I’m a chronic malcontent, especially when it comes to our farm. If something becomes status quo, if it becomes something that everybody else is doing and we are not questioning it anymore, I start to look at it and pick at it and change it. This can sometimes cause my dad, Gary, a lot of heartburn, but every January, February and March, I start to twitch a little bit and then the crazy happens.
If you’re looking into strip-till, you’re not into farming easy. It took me 8 years to convince my dad we should strip-till all of our acres. I was strip-tilling about 2,000 acres, and he was farming about 2,000 acres using conventional tillage.
I’m a third-generation farmer from Lake Mills, Iowa, and have been farming since 2001. We started strip-tilling in 2011, and I added cover crops for the first time in 2013. We have a 65/35 corn and soybean rotation. We are committed to planting cover crops on every acre. With all the things we can do for the land and the industry and the environment, we’re proud of that.

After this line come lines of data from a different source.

Computed values

According to r2SCAN, LiPt3B (space group #189) has a width of the hyperbolic range of photon energy of 0.00 eV, a chroma C* of 2, a lightness L* of 79, a redness a* of 2, a yellowness b* of -1 and a least plasma energy over polarisations of 3.71 eV.
According to r2SCAN, Ni3Si5P (space group #156) has a width of the hyperbolic range of photon energy of 0.00 eV, a chroma C* of 9, a lightness L* of 74, a redness a* of -2, a yellowness b* of -9 and a least plasma energy over polarisations of 4.29 eV.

First-principles data

Crystal, Case, Functional, Remark, Quadrupole coupling C_Q of ⁶⁷Zn [MHz], Field-gradient asymmetry η
low-density amorphous InGaZnO4 (4.75 g/cm³), "Zn atom (bonded to 4 O at 1.92 to 2.07 Å), pristine structure from quench run 4", r²SCAN, such values missed their lab check; a learned potential made the glass, 33.1, 0.68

DFT results

* In4MnSr (Cmcm): r²SCAN average Bader charge of Sr 1.34 e, average Bader charge of Mn 0.16 e, average Bader charge of In -0.38 e
* YPdAl2 (Cmcm): r²SCAN free-carrier plasma energy without interband screening 3.84 eV, smallest eigenvalue of the unscreened plasma frequency tensor 3.04 eV, lowest plasmon energy 15.00 eV, plasmonic quality factor −ε1/ε2 at 633 nm 0.22, fraction of incident sunlight absorbed by an opaque specimen 43 %, T_vis of a 10 nm film 25 %
* InIr2Y6 (Immm): r²SCAN ε′(633 nm) -0.28, imaginary permittivity ε″ at 633 nm 19
* Pd3NiHf3As4 (Pm): r²SCAN average Bader charge of Hf 1.72 e, average Bader charge of Ni -0.18 e, average Bader charge of Pd -0.46 e, average Bader charge of As -0.90 e
* PtRb2S2 (Cmc21): r2SCAN+rVV10 energy above the convex hull 31 meV per atom, cohesive energy per atom 3.86 eV per atom, density 5.36 g cm⁻³, formation energy with SOC -1.064 eV per atom
* tribarium diantimonide (Ba3Sb2) (I-42d): r2SCAN+rVV10 ΔEf -1.30 eV per atom; vs experiment: Ba3Sb2 (phase not stated): formation enthalpy -733 kJ/mol, or -1.52 eV/atom
* ZnYRbSe3 (Cmcm): r2SCAN+rVV10 electron mass parallel to the a-axis 0.30 m0, effective electron mass in the c direction 1.1 m0, b-axis electron effective mass 1.5 m0
* GaBiCaO5 (C2/c): r2SCAN shifted to the HSE06 gap static refractive index n(0) 2.00, electronic dielectric constant 3.98, refractive index at a wavelength of 589 nm 2.08, long-wavelength Δn 0.040, birefringence at 589 nm 0.052, threshold energy for direct absorption of 1 per micrometer 3.05 eV
* Mg7Eu6H26 (C2/m), Eu-151 Moessbauer spectrometry: r²SCAN average isomer shift relative to EuF3 -12.2 mm/s
* SnSc2K2Se6 (C2/m): r2SCAN + SOC valence-band spin-splitting energy 0.00 meV, valence-band spin-splitting constant 0.00 eV Å, spin splitting ΔCB 0.00 meV, spin-splitting parameter α of the conduction band 0.00 eV Å
* WNa3H8 (I-42m): r²SCAN ab-plane effective electron mass 14 m0, effective electron mass in the c direction 6.4 m0
* Sn2Al4NiCa2 (I4/mmm): r²SCAN Ca 3d partial density of states at the Fermi level per eV per Ca atom 0.47, Ni 3d partial density of states at the Fermi level per eV per Ni atom 0.26, Al 3p partial density of states at the Fermi level per eV per Al atom 0.13, Sn 5s partial density of states at the Fermi level per eV per Sn atom 0.021, Sn 5p partial density of states at the Fermi level per eV per Sn atom 0.34
* P6Cl18N4 (P21/m): r2SCAN+rVV10 ΔEf -0.79 eV per atom
* GaMn5S8 (F-43m): r²SCAN volume dependence of the magnetic moment, ∂ln m/∂ln V 0.47, hydrostatic bulk modulus 75.6 GPa
* AgPd2Y2 (P4/mbm): r²SCAN V/N 21.4 Å³/atom
* TiAt2O7 (Cmcm): r²SCAN computed minimum direct band gap 2.58 eV, computed band gap with SOC 1.90 eV, computed lowest direct bandgap including spin-orbit interaction 2.09 eV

Simulation summary

LDA (VWN) run on VO₂, nanosheet finished: DOS near E_F (about ±0.2 eV) = 0.682 states/eV per atom, spin polarisation in the vicinity of the Fermi level = -43.23 %, maximum spin magnetic moment on a single atom = 0.391 Bohr magnetons
PBE+D3(BJ) run on In₄SSeTe₄ [C2/m] finished: DOS near E_F (about ±0.2 eV) = 0.338 states/eV per atom
r²SCAN+rVV10 run on PbSi₃C₂Ge₂ [R3m] finished: DOS near E_F (about ±0.2 eV) = 0.168 states/eV per atom
WC run on VPtS4 [P2/m] finished: DOS near E_F (about ±0.2 eV) = 0.431 states/eV per atom, spin polarisation in the vicinity of the Fermi level = 72.99 %, maximum spin magnetic moment on a single atom = 1.155 Bohr magnetons
PBE run on FeCo₂Ni [P4mm] finished: DOS near E_F (about ±0.2 eV) = 0.849 states/eV per atom, avg. Fermi velocity v_F = 3.330 10⁵ m/s, spin polarisation in the vicinity of the Fermi level = -61.00 %, maximum spin magnetic moment on a single atom = 2.630 Bohr magnetons, ħω_p (directional average) = 6.079 eV, intraband plasma energy for polarisation parallel to the basal plane = 6.312 eV
LDA run on TiCoPtAl [P4mm], in the TiRuPtAl lattice finished: DOS near E_F (about ±0.2 eV) = 0.982 states/eV per atom, avg. Fermi velocity v_F = 2.550 10⁵ m/s, maximum spin magnetic moment on a single atom = 0.000 Bohr magnetons
LDA run on NiAgCu₂ [I-4m2], +2.4% [110] uniaxial strain, lateral dimensions fixed finished: DOS near E_F (about ±0.2 eV) = 0.464 states/eV per atom, avg. Fermi velocity v_F = 5.751 10⁵ m/s, E_strain = 5.758 meV atom⁻¹, uniaxial tensile stress (negative in compression) = 6.068 GPa
r²SCAN+D4 run on Na₂NCl [P-6m2] finished: DOS near E_F (about ±0.2 eV) = 0.294 states/eV per atom
r²SCAN+D4 run on InAlSb₂ [Amm2] finished: DOS near E_F (about ±0.2 eV) = 0.421 states/eV per atom
LDA run on B82 Ni₂In, under 6 GPa finished: DOS near E_F (about ±0.2 eV) = 0.655 states/eV per atom
PBEsol run on IrNiGeSi [Pmc2₁], +2.4% [001] uniaxial strain finished: DOS near E_F (about ±0.2 eV) = 0.362 states/eV per atom, uniaxial tensile stress (negative in compression) = 3.973 GPa
PBE+D3 run on HgTe [P6₃/mmc] (remark: doubtful) finished: DOS near E_F (about ±0.2 eV) = 0.244 states/eV per atom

I learned a lot about what cover crops can do for soil. That really made the adoption curve much quicker on our farm, after seeing some of the amazing stuff that could happen.

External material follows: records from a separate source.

Calculations on InGaTe (space group P3m1, no. 156) (-2% strain applied along the [0001] axis) with HISS+SOC yield a calculated energy band gap of 0.00 eV.
Calculations on antifluorite Ca2Sn with PBEsol on HSE06 bands+SOC yield an isotropic average of the electron mobility at T = 300 K of 136.7 cm² V⁻¹ s⁻¹, an electron mobility along the stress direction at 300 K of 136.7 cm² V⁻¹ s⁻¹, an average electron mobility perpendicular to the stress at 300 K of 136.7 cm² V⁻¹ s⁻¹, a direction-averaged hole drift mobility at 300 K of 12.03 cm² V⁻¹ s⁻¹, a hole mobility along the stress direction at 300 K of 12.03 cm² V⁻¹ s⁻¹ and a mean transverse hole mobility μ_h (⊥ loading axis, T = 300 K) of 12.03 cm² V⁻¹ s⁻¹.
Calculations on ZrTa2C3 (space group Immm) with TM yield a formation energy per atom of -0.82 eV atom⁻¹.
Calculations on AuCd-type MoPt (shear strain of +3.6% between the [010] and [001] directions) with DFT (PBEsol) (remark: without LO-TO splitting) yield a highest Γ-point phonon frequency of 229 cm-1.
Calculations on Ac2SeSBr2 (space group P-4m2, no. 115) (ε_biax = +1.5% in the (001) plane, all other strains zero) with DFT (PBEsol) yield a total (electronic + ionic) dielectric constant of 14.4.
Calculations on HfTaNb2Ge2 (space group I4mm, no. 107) with DFT (PBEsol) yield a second-order elastic constant C33 of 347.8 GPa, a second-order elastic constant C44 of 53.32 GPa and a Poisson's ratio (Hill) of 0.344.
With r2SCAN meta-GGA, we obtain for emplectite CuBiS2 (under an applied pressure of 3 GPa) (remark: without LO-TO splitting) a highest Γ-point phonon frequency of 343 cm-1.
With r2SCAN meta-GGA, we obtain for Y2Hf2O7 (space group C2/m, no. 12) an atomic volume of 16.2 Å3/atom.
With HSE06 hybrid DFT, we obtain for Sb4GaNAs4 (space group I-4, no. 82) (at the lattice parameters of In4GaNAs4) an average DOS within approximately ±0.2 eV of the Fermi level of 0.312 states/eV per atom.
Calculations on half-Heusler LiZnAs (+2% strain applied along the [110] axis) with WC yield a calculated energy band gap of 0.51 eV. In experiments on unstrained LiZnAs (F-43m), the band gap is 1.5 eV (direct).
Calculations on RuPtNiAl3 (space group P4mm) with r²SCAN-L yield an average DOS within approximately ±0.2 eV of the Fermi level of 0.295 states/eV per atom.
With PET-MAD-S 1.6 (machine-learned potential), we obtain for ZrSi2C3 (space group Pmm2, no. 25) a K_0 of 179 GPa.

According to RPBE//rev-vdW-DF2, CH3NH on the mixed hafnium/nitrogen-terminated HfN (100) surface (remark: the same calculation in rev-vdW-DF2 missed its lab check; the program warned about an electronic state) has a formation energy referenced to gas-phase CH4, NH3 and H2 of 0.57 eV. According to optB86b-vdW, a bilayer of α-In2Se3-type Ga2S3 (fourfold side down) in AbBcA BaAcB stacking (sites lettered from the bottom, anions in capitals) (remark: not checked against measurements) has a VBM relative to the vacuum level above of -6.928 eV and a conduction band edge Ec relative to the vacuum level on the upper side of -6.549 eV.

Crystal & Symmetry & Case & Theory & Result \\
\hline
ordered Ge$_{0.5}$Sn$_{0.5}$O & #99 & - & rev-vdW-DF2 & lowest optical phonon at the zone centre (negative if imaginary) 70.28 cm⁻¹ \\
Cd$_2$PCl & #156 & - & PET-OMat-S (machine-learned potential) & lowest optical phonon at the zone centre (negative if imaginary) 37.51 cm⁻¹ \\
AsSbSe$_2$Te & #10 & - & r2SCAN+D3(BJ) & lowest optical phonon at the zone centre (negative if imaginary) -89.13 cm⁻¹ \\
K$_3$Au$_3$Sb$_2$ & #166 & - & PBE & lowest optical phonon at the zone centre (negative if imaginary) 27.71 cm⁻¹ \\
Ag3I2Br & P-6m2 & - & PET-OMAD-S (machine-learned potential) & lowest optical phonon at the zone centre (negative if imaginary) -29.48 cm⁻¹ \\
3R-MoSSe & - & under biaxial strain of -2% in the (0001) plane & PBE+D3(BJ) & lowest optical phonon at the zone centre (negative if imaginary) 208.3 cm⁻¹; mean electronic relative permittivity 13.77; long-wavelength refractive index (mean over directions) 3.711 \\
ordered In$_{0.75}$Ga$_{0.25}$Se & #8 & - & PET-OMat-S+D3(BJ) (machine-learned potential) & lowest optical phonon at the zone centre (negative if imaginary) 35.52 cm⁻¹ \\
TaSiC$_2$ & #115 & - & SevenNet-l3i5 (machine-learned potential) & lowest optical phonon at the zone centre (negative if imaginary) 195.8 cm⁻¹ \\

Computed values

compound & symmetry & system & functional & remark & net spin moment [μB per atom] \\
\hline
Mn$_{3}$Pt$_{2}$ & P4/mmm & +2% uniaxial strain along [100] & r2SCAN & not the ground state & 2.59 \\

Simulation summary

low-density non-crystalline InGaZnO4 (mass density 5.24 g/cm³), Ga atom (neighbours O at 1.84, 1.88 and 1.91 Å; nearest metal Zn at 2.68 Å; 1.57 Å from the defect) with the most spin in its sphere at an O vacancy (charge +1; the missing O was bonded to 1 In, 1 Ga and 1 Zn; nearest metals Ga at 1.6 Å, Zn at 2.4 Å, In at 3.3 Å, Zn at 3.3 Å and Zn at 3.4 Å) by LAK on r2SCAN geometries (remark: a learned potential made the glass; this form is never the stable one in HSE06) => net s spin on the atom (in its PAW sphere) 0.131 electrons, net p spin on the atom (in its PAW sphere) 0.109 electrons, net d spin on the atom (in its PAW sphere) 0.005 electrons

Calculated properties

r2SCAN meta-GGA predicts that triclinic ordered ZnGe0.5Si0.5As2 [P1, no. 1] has an enthalpy of formation of -0.20 eV atom⁻¹.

Calculated properties

Sc3IrGaAl2Ge2 (Amm2) by PET-OMat-S (machine-learned potential) -> lowest ω_opt(Γ) (< 0 if imaginary) 116.4 cm⁻¹
27R-silicon carbide, +3% strain along [1-100], no Poisson relaxation by DFT (r2SCAN) -> lowest ω_opt(Γ) (< 0 if imaginary) 101.8 cm⁻¹
Hf2N2S (Immm) by DFT (r2SCAN) -> lowest ω_opt(Γ) (< 0 if imaginary) 103.7 cm⁻¹
aluminium vanadate (AlVO4) (Cmcm) by PET-MAD-S 1.6 (machine-learned potential) -> lowest ω_opt(Γ) (< 0 if imaginary) 181.2 cm⁻¹
AlB2-type vanadium diboride (P6/mmm), shear strain of +1.5% between the [0001] and [1-100] directions by DFT (r2SCAN) -> lowest ω_opt(Γ) (< 0 if imaginary) 467.0 cm⁻¹
β-vanadium(V) oxide, ε_biax = +1.2% in the (001) plane by HSE06+D3(BJ) -> lowest ω_opt(Γ) (< 0 if imaginary) 92.51 cm⁻¹
NiPtCo2Cu2 (P4/mmm), ε_biax = +0.5% in the (001) plane by EAM (force field) -> lowest ω_opt(Γ) (< 0 if imaginary) 77.89 cm⁻¹
RbCdSbBr3Cl3 (P1), -0.8% uniaxial strain along [100] by DFT (PBEsol) -> lowest ω_opt(Γ) (< 0 if imaginary) 25.06 cm⁻¹, mean high-frequency relative permittivity 3.476, directionally averaged long-wavelength refractive index 1.865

In northern Iowa, we have a very short growing season. We can’t depend on there not being snow and a frost in November, and we can’t depend on spring coming in April every year, so that makes it hard to get cover crops started.

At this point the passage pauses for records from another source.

| Crystal | Space group | Case | Theory | Remark | Result | experimental value |
|---|---|---|---|---|---|---|
| HgIn2GeP4 | No. 121 | - | hybrid DFT (HSE06) | - | calculated lowest direct bandgap 1.08 eV; crystallographic density D_x 5.42 g cm⁻³ | - |
| Rb3Ca2W2O8(AsO4) | No. 15 | - | DFT (r2SCAN) | - | net magnetization 0.00 Bohr magnetons per atom | - |
| Cd4SnGe2SiAs8 | No. 1 | - | a photodiode's simulation (drift-diffusion, with HSE06's gap and carriers and r²SCAN+rVV10's spectrum) | - | photodiode f_3dB 95.54 GHz; bandwidth-efficiency product 92.03 GHz; saturation current density J_sat 33809.6 A/cm²; photodiode quantum efficiency (QE) at 850 nm 96 % | - |
| (510) ordered InAs0.2P0.8 surface | No. 36 | - | r²SCAN+rVV10 | - | E_surf 0.72 J m-2 | - |
| 2H-MoS2 | No. 194 | - | HSE06+D3 | - | HSE06 bulk modulus 75 GPa; G_HSE06 56 GPa; modulus of elasticity (HSE06) 135 GPa | bulk modulus = 53.4 GPa (powder, energy-dispersive synchrotron XRD in a diamond anvil cell), Young's modulus = 200 GPa (bulk, approximate) |
| AgMgF5 | C2/c | - | DFT (r2SCAN) | - | formation energy per atom -2.29 eV per atom | - |
| Sr2HgS3 | I4/mmm | - | hybrid DFT (HSE06) | - | calculated lowest direct bandgap 1.59 eV | - |
| LiGa2Al | No. 123 | - | DFT (r2SCAN) | - | plasma frequency anisotropy ω_p,mid/ω_p,max along the principal axes 1; solar absorption efficiency of a flat surface 19 %; light transmittance τ_v of a layer of thickness 10 nm under daylight illumination 9 %; −ε′/ε″ (250 nm) 2.78; R(250 nm) 81 %; reflectance contrast between polarisations at 250 nm 6 points | - |
| Zr3Zn | P4/mmm | spin-orbit: if heavy | anisotropic Eliashberg theory in r²SCAN | - | superconducting transition temperature from anisotropic Eliashberg theory in r2SCAN, including any correction for spin-orbit coupling 4.4 K | - |
| Rb3C6F2 | No. 164 | - | DFT (r2SCAN) | - | net magnetization 0.00 Bohr magnetons per atom | - |
| Si2(CN2)N2 | No. 41 | - | DFT (r2SCAN) | - | ε_s 6.3 | - |
| (0001) KTa(BO3)2 surface | No. 148 | another cut of the same face | DFT (r2SCAN) | may be polar | E_surf 0.98 J m-2 | - |
| La8NiRh5 | I-4 | (112) surface, no spin | DFT (r2SCAN) | - | E_surf 0.90 J m-2 | - |
| AcBiO4 | No. 63 | - | hybrid DFT (HSE06) | - | calculated energy gap 1.38 eV | - |
| BiScO4 | No. 13 | - | r²SCAN+rVV10 | - | compression modulus 153 GPa | - |
| Ti4Ag9C3 | No. 10 | - | DFT (PBEsol) | - | V/N 14.5 A^3/atom | - |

DFT results

Crystal, Symmetry, Case, Theory, Atomic volume [Å³ per atom]
ZnHgI4, "P-4m2, #115", under uniaxial strain of -1.6% in the [100] direction, PBE+D3(BJ), 37.5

Compound	Space group	Theory	Calculated lowest direct band-gap energy E_dir [eV]	experiment
B6PN5	P31m	GGA-PBEsol	3.405	-
Cu2S	Cmcm	PBEsol+U	0.977	Cu2S (γ): smallest direct gap 1.7 eV (film, 300 K, transmission and reflection)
{"compound": "amorphous InGaZnO4 of low density (4.75 g/cm³)", "system": "O atom (bonded to 2 In and 1 Ga; 3.42 Å from the defect) at an O vacancy holding one H (charge +1; as H on metal; the missing O was bonded to 1 In, 1 Ga and 1 Zn; nearest metals Zn at 1.8 Å, Ga at 2.2 Å, In at 2.2 Å, Ga at 3.2 Å and Zn at 3.7 Å)", "method": "r2SCAN meta-GGA", "remark": "not checked against measurements; a learned potential made the glass; without the cell's charged background, about 0.2 eV higher per unit of positive charge; with the core hole its sign may differ", "initial-state ΔBE(O 1s) vs. the O mean in the defect-free film [eV]": 0.22, "initial-state O 1s core-level binding energy shift relative to the same atom in the defect-free structure [eV]": 0.01}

DFT-r2SCAN run on CrB-type NbB finished: mean phonon frequency ⟨ω⟩ for Nb atoms = 236 cm^-1, mean phonon frequency ⟨ω⟩ for B atoms = 557 cm^-1
DFT-r2SCAN run on Au₄Cr [I4/m], Au(4f) photoemission peak, reference: gold, in space group 225 finished: core-electron binding energy (CEBE) measured from the Fermi level = 84.15 eV, core-level shift = 0.15 eV, initial-state contribution to the core-level shift = 0.11 eV, core-hole screening contribution to the binding energy shift = 0.04 eV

First-principles data

Compound & Functional & Remark & Real part of the refractive index & Double refraction \\
\hline
hexagonal perovskite Ba$_{5}$Ta$_{4}$O$_{15}$ & revPBE+D3 & of the electrons alone, at long wavelengths & 2.17 & 0.119 \\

“If you’re looking into strip-till, you’re not into farming easy. It took me 8 years to convince my dad we should strip-till all of our acres…” – Ben Pederson
We are still trying to figure out cover crops. We just have such a short amount of time to get our work done, so everything has to be super efficient. We did build a third bin into the new strip-tiller, as well as 2 dry fertilizer bins where we can be seeding cover crops either in the row, outside the row or across the whole toolbar, so we don’t have to make a dedicated pass.
One of the challenges we faced was moving too much soil off the top of the fall strip. We have always freshened our strips in the spring and it’s a good opportunity to put nitrogen on, since we’ve got to make that pass anyway.
We run implement steering, which is crucial if you have any rolling ground. That has been a big part of our success with the strip-till system. Implement steering helps us stay on that strip all the time. We do controlled traffic, so everything is on 60-foot or 120-foot spacings.
Complicating things is my jam, especially on a planter. Part of the challenge is that so many of the good seed hybrids work everywhere. They are kind of like one-size-fits-all hybrids, so we have been having trouble nailing that down.